Not something I'd imagine to be possible or even desirable, but here I am. In the middle of one, and having gone through a few before. And I have mixed feelings. It is truly a surreal experience. Incredibly alien to me, and I'm having a hard time processing it. This all feels incomplete, and I hope this act of writing makes it clearer for myself.
I don't think the subject matter is relevant. These Toastmasters conferences are, of course, public speaking conferences. Even on zoom, all the public speaking rituals work great! These people should be in front of crowds of hundreds of eyeballs, yet in front of a camera they sweat all the same. One can see on each of their faces the skill and comfort of their trade, as if they were on a real stage.

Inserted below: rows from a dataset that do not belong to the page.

MgSe/Al₀.₁₈₇₅Ga₀.₈₁₂₅As₀.₁₂₅Sb₀.₈₇₅ heterostructure, coherently strained to (001)-oriented AlAs₀.₅₅Sb₀.₄₅ / ML-HSE06+SOC (remark: this method failed a lab check) / band offset VBM(MgSe) − VBM(Al₀.₁₈₇₅Ga₀.₈₁₂₅As₀.₁₂₅Sb₀.₈₇₅) -2.47 eV
Al₀.₇₅In₀.₂₅As/ZnTe₀.₃₁₂₅Se₀.₆₈₇₅ heterostructure, coherently strained to (001)-oriented GaAs / ML-HSE06+SOC (remark: this method failed a lab check) / band offset VBM(In₀.₂₅Al₀.₇₅As) − VBM(ZnSe₀.₆₈₇₅Te₀.₃₁₂₅) 0.09 eV
In₀.₈₁₂₅Al₀.₁₈₇₅As₀.₅P₀.₅/Al₀.₁₈₇₅Ga₀.₈₁₂₅As₀.₀₆₂₅Sb₀.₉₃₇₅ heterostructure, coherently strained to (001)-oriented InP / ML-HSE06+SOC (remark: this method failed a lab check) / band offset VBM(In₀.₈₁₂₅Al₀.₁₈₇₅As₀.₅P₀.₅) − VBM(Al₀.₁₈₇₅Ga₀.₈₁₂₅As₀.₀₆₂₅Sb₀.₉₃₇₅) -1.01 eV
Cd₀.₈₇₅Zn₀.₁₂₅S/Cd₀.₄₃₇₅Zn₀.₅₆₂₅Te heterostructure, coherently strained to (001)-oriented Cd₀.₅₆₂₅Mg₀.₄₃₇₅S / ML-HSE06+SOC (remark: this method failed a lab check) / band offset VBM(Zn₀.₁₂₅Cd₀.₈₇₅S) − VBM(Zn₀.₅₆₂₅Cd₀.₄₃₇₅Te) -1.69 eV
In₀.₆₈₇₅Ga₀.₃₁₂₅As₀.₅P₀.₅/Ga₀.₆₂₅In₀.₃₇₅As heterostructure, coherently strained to (001)-oriented Al₀.₂₅Ga₀.₇₅As / ML-HSE06+SOC (remark: this method failed a lab check) / band offset VBM(In₀.₆₈₇₅Ga₀.₃₁₂₅As₀.₅P₀.₅) − VBM(In₀.₃₇₅Ga₀.₆₂₅As) -0.19 eV
Al0.125Ga0.875As/In0.125Al0.875As on InAs0.375P0.625(001) / ML-HSE06+SOC (remark: this method failed a lab check) / band offset VBM(Al₀.₁₂₅Ga₀.₈₇₅As) − VBM(In₀.₁₂₅Al₀.₈₇₅As) 0.45 eV
GaSb/In₀.₈₁₂₅Ga₀.₁₈₇₅As₀.₈₇₅Sb₀.₁₂₅ heterostructure, coherently strained to (110)-oriented Ge / ML-HSE06+SOC (remark: this method failed a lab check) / band offset VBM(GaSb) − VBM(In₀.₈₁₂₅Ga₀.₁₈₇₅As₀.₈₇₅Sb₀.₁₂₅) 0.61 eV
In₀.₅Ga₀.₅As₀.₄₃₇₅Sb₀.₅₆₂₅/In₀.₄₃₇₅Al₀.₅₆₂₅As₀.₉₃₇₅Sb₀.₀₆₂₅ heterostructure, coherently strained to (001)-oriented GaSb / ML-HSE06+SOC (remark: this method failed a lab check) / band offset VBM(In₀.₅Ga₀.₅As₀.₄₃₇₅Sb₀.₅₆₂₅) − VBM(In₀.₄₃₇₅Al₀.₅₆₂₅As₀.₉₃₇₅Sb₀.₀₆₂₅) 0.44 eV
Ga₀.₆₂₅Al₀.₃₇₅Sb/AlSb₀.₅As₀.₅ heterostructure, coherently strained to (110)-oriented In₀.₂₆₉Ga₀.₇₃₁As / ML-HSE06+SOC (remark: this method failed a lab check) / band offset VBM(Al₀.₃₇₅Ga₀.₆₂₅Sb) − VBM(AlAs₀.₅Sb₀.₅) 0.83 eV
In₀.₂₅Ga₀.₇₅As₀.₁₈₇₅Sb₀.₈₁₂₅/In₀.₅Al₀.₅P₀.₃₁₂₅Sb₀.₆₈₇₅ heterostructure, coherently strained to (001)-oriented GaSb / ML-HSE06+SOC (remark: this method failed a lab check) / band offset VBM(In₀.₂₅Ga₀.₇₅As₀.₁₈₇₅Sb₀.₈₁₂₅) − VBM(In₀.₅Al₀.₅P₀.₃₁₂₅Sb₀.₆₈₇₅) 0.33 eV
AlAs0.25P0.75/In0.25Al0.375Ga0.375As0.25Sb0.75 on InAs(110) / ML-HSE06+SOC (remark: this method failed a lab check) / band offset VBM(AlAs₀.₂₅P₀.₇₅) − VBM(In₀.₂₅Al₀.₃₇₅Ga₀.₃₇₅As₀.₂₅Sb₀.₇₅) -0.77 eV
GaSb₀.₆₈₇₅As₀.₃₁₂₅/Cd₀.₆₂₅Mg₀.₃₇₅S₀.₂₅Se₀.₁₈₇₅Te₀.₅₆₂₅ heterostructure, coherently strained to (001)-oriented InAs / ML-HSE06+SOC (remark: this method failed a lab check) / band offset VBM(GaAs₀.₃₁₂₅Sb₀.₆₈₇₅) − VBM(Cd₀.₆₂₅Mg₀.₃₇₅S₀.₂₅Se₀.₁₈₇₅Te₀.₅₆₂₅) 1.09 eV
In₀.₅Al₀.₅As₀.₅₆₂₅P₀.₄₃₇₅/InP₀.₃₇₅As₀.₆₂₅ heterostructure, coherently strained to (001)-oriented In₀.₁₂₅Al₀.₈₇₅Sb / ML-HSE06+SOC (remark: this method failed a lab check) / band offset VBM(In₀.₅Al₀.₅As₀.₅₆₂₅P₀.₄₃₇₅) − VBM(InAs₀.₆₂₅P₀.₃₇₅) -0.08 eV
GaSb₀.₀₆₂₅As₀.₉₃₇₅/GaAs heterostructure, coherently strained to (001)-oriented InAs₀.₆₈₇₅Sb₀.₃₁₂₅ / ML-HSE06+SOC (remark: this method failed a lab check) / band offset VBM(GaAs₀.₉₃₇₅Sb₀.₀₆₂₅) − VBM(GaAs) 0.04 eV
ZnS₀.₁₂₅Se₀.₃₇₅Te₀.₅/GaSb₀.₅As₀.₅ heterostructure, coherently strained to (001)-oriented InP / ML-HSE06+SOC (remark: this method failed a lab check) / band offset VBM(ZnS₀.₁₂₅Se₀.₃₇₅Te₀.₅) − VBM(GaAs₀.₅Sb₀.₅) -0.80 eV
ZnSe/MgTe heterostructure, coherently strained to (001)-oriented CdS₀.₆₈₇₅Te₀.₃₁₂₅ / ML-HSE06+SOC (remark: this method failed a lab check) / band offset VBM(ZnSe) − VBM(MgTe) -0.05 eV
ZnTe₀.₃₁₂₅Se₀.₆₈₇₅/Zn₀.₅₆₂₅Hg₀.₄₃₇₅S heterostructure, coherently strained to (001)-oriented ZnSe / ML-HSE06+SOC (remark: this method failed a lab check) / band offset VBM(ZnSe₀.₆₈₇₅Te₀.₃₁₂₅) − VBM(Hg₀.₄₃₇₅Zn₀.₅₆₂₅S) 0.84 eV
In0.0625Al0.5Ga0.4375As/In0.625Al0.375As0.8125P0.1875 on GaAs(110) / ML-HSE06+SOC (remark: this method failed a lab check) / band offset VBM(In₀.₀₆₂₅Al₀.₅Ga₀.₄₃₇₅As) − VBM(In₀.₆₂₅Al₀.₃₇₅As₀.₈₁₂₅P₀.₁₈₇₅) -0.21 eV
Ga₀.₁₈₇₅In₀.₈₁₂₅As/AlAs heterostructure, coherently strained to (001)-oriented GaAs / ML-HSE06+SOC (remark: this method failed a lab check) / band offset VBM(In₀.₈₁₂₅Ga₀.₁₈₇₅As) − VBM(AlAs) 0.84 eV
GaP₀.₁₈₇₅As₀.₈₁₂₅/In₀.₇₅Ga₀.₂₅As₀.₂₅P₀.₇₅ heterostructure, coherently strained to (001)-oriented In₀.₇₅Al₀.₂₅As / ML-HSE06+SOC (remark: this method failed a lab check) / band offset VBM(GaAs₀.₈₁₂₅P₀.₁₈₇₅) − VBM(In₀.₇₅Ga₀.₂₅As₀.₂₅P₀.₇₅) 0.39 eV
AlSb₀.₇₅P₀.₂₅/Ga₀.₅In₀.₅As heterostructure, coherently strained to (001)-oriented GaSb / ML-HSE06+SOC (remark: this method failed a lab check) / band offset VBM(AlP₀.₂₅Sb₀.₇₅) − VBM(In₀.₅Ga₀.₅As) -0.07 eV
Ga₀.₁₂₅In₀.₈₇₅As/AlP₀.₉₃₇₅As₀.₀₆₂₅ heterostructure, coherently strained to (001)-oriented In₀.₁₂₅Al₀.₈₇₅Sb / ML-HSE06+SOC (remark: this method failed a lab check) / band offset VBM(In₀.₈₇₅Ga₀.₁₂₅As) − VBM(AlAs₀.₀₆₂₅P₀.₉₃₇₅) 0.32 eV
In0.5Al0.5As/AlAs0.8125P0.1875 on In0.375Al0.625As(001) / ML-HSE06+SOC (remark: this method failed a lab check) / band offset VBM(In₀.₅Al₀.₅As) − VBM(AlAs₀.₈₁₂₅P₀.₁₈₇₅) 0.22 eV
Ga₀.₄₃₇₅Al₀.₅₆₂₅As/In₀.₆₈₇₅Ga₀.₃₁₂₅As₀.₆₈₇₅P₀.₃₁₂₅ heterostructure, coherently strained to (001)-oriented InP / ML-HSE06+SOC (remark: this method failed a lab check) / band offset VBM(Al₀.₅₆₂₅Ga₀.₄₃₇₅As) − VBM(In₀.₆₈₇₅Ga₀.₃₁₂₅As₀.₆₈₇₅P₀.₃₁₂₅) -0.03 eV
Ga₀.₈₁₂₅In₀.₁₈₇₅P/Si₀.₄₀₆₂₅Ge₀.₅Sn₀.₀₉₃₇₅ heterostructure, coherently strained to (001)-oriented Ge / ML-HSE06+SOC (remark: this method failed a lab check) / band offset VBM(In₀.₁₈₇₅Ga₀.₈₁₂₅P) − VBM(Si₀.₄₀₆₂₅Ge₀.₅Sn₀.₀₉₃₇₅) -0.64 eV
Al₀.₄₃₇₅In₀.₅₆₂₅As/Mg₀.₈₁₂₅Hg₀.₁₈₇₅Se heterostructure, coherently strained to (001)-oriented InP / ML-HSE06+SOC (remark: this method failed a lab check) / band offset VBM(In₀.₅₆₂₅Al₀.₄₃₇₅As) − VBM(Hg₀.₁₈₇₅Mg₀.₈₁₂₅Se) 1.08 eV
Ga₀.₃₇₅Al₀.₆₂₅N/Ga₀.₈₇₅In₀.₁₂₅N heterostructure, coherently strained to (0001)-oriented AlN / ML-HSE06+SOC (remark: this method failed a lab check) / band offset VBM(Al₀.₆₂₅Ga₀.₃₇₅N) − VBM(In₀.₁₂₅Ga₀.₈₇₅N) -0.80 eV
Ga₀.₈₁₂₅In₀.₁₈₇₅N/In₀.₁₂₅Al₀.₁₂₅Ga₀.₇₅N heterostructure, coherently strained to (0001)-oriented AlN / ML-HSE06+SOC (remark: this method failed a lab check) / band offset VBM(In₀.₁₈₇₅Ga₀.₈₁₂₅N) − VBM(In₀.₁₂₅Al₀.₁₂₅Ga₀.₇₅N) 0.17 eV
Ge₀.₂₁₈₇₅Si₀.₇₈₁₂₅/Ge heterostructure, coherently strained to (110)-oriented In₀.₃₁₂₅Ga₀.₆₈₇₅P / ML-HSE06+SOC (remark: this method failed a lab check) / band offset VBM(Si₀.₇₈₁₂₅Ge₀.₂₁₈₇₅) − VBM(Ge) -0.65 eV
Ga₀.₇₅In₀.₂₅As/Ga₀.₈₁₂₅Al₀.₁₈₇₅As heterostructure, coherently strained to (001)-oriented In₀.₃₇₅Al₀.₆₂₅As / ML-HSE06+SOC (remark: this method failed a lab check) / band offset VBM(In₀.₂₅Ga₀.₇₅As) − VBM(Al₀.₁₈₇₅Ga₀.₈₁₂₅As) 0.03 eV
GaAs0.6875Sb0.3125/In0.5Ga0.5As on InP(001) / ML-HSE06+SOC (remark: this method failed a lab check) / band offset VBM(GaAs₀.₆₈₇₅Sb₀.₃₁₂₅) − VBM(In₀.₅Ga₀.₅As) 0.33 eV
Al0.3125Ga0.6875As0.6875P0.3125/Al0.4375Ga0.5625As on AlP0.625Sb0.375(001) / ML-HSE06+SOC (remark: this method failed a lab check) / band offset VBM(Al₀.₃₁₂₅Ga₀.₆₈₇₅As₀.₆₈₇₅P₀.₃₁₂₅) − VBM(Al₀.₄₃₇₅Ga₀.₅₆₂₅As) 0.02 eV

No. Public speaking online is not the issue. I still get touched by your speeches, you're still feeling whatever pressure you need to feel when delivering them. Public speaking online works.
It's not the workshops or the contests. Online workshops have been functional for many years now. And contests still deliver a great show, with the same quality as ever.
The lack of networking may be it. Yet, I have no problem with understanding this would be missing. It makes sense that idle time would be... truly idle. And I have no problem with that. My introverted side is not worried, and is content to resume networking when it will be possible.
What I feel confuses me the most is the struggle to fit them all in a package. The moderation which tries to turn optimistic by claiming "this would be a great event because it will be one of a kind" with disbelief. All the while proceeding to try and imitate the things which worked on a 2 day hotel retreat which only partially translate online?
Something in this wrapping doesn't hold when a one hour break for lunch is just like a regular walk to the kitchen. Moreover, none of this is specific to one event or another. A conference I've attended doesn't feel more comfortable with itself being online than any other. It is as if effort goes into hiding the fact that we are online.
Online congregations don't have to be that. Gamers can enjoy being online for hours on end campaigning against rival clans and having fun in both small and large groups. All the while networking and bursting into random conversations.
I mean no critique to any event I've been to per se, as I don't have a great answer on how the packaging can be made cohesive. I know not how to move from our familiar landscape to the online one. We've done a great job as a community with each individual element, but the whole still doesn't work. All I know is one day I may be in the organizer's shoes... and then, I wouldn't even be able to notice this perspective. Might as well think about it now.
EDIT: This post is about online events which last at least one day. For shorter events this confusion doesn't seem to manifest for me.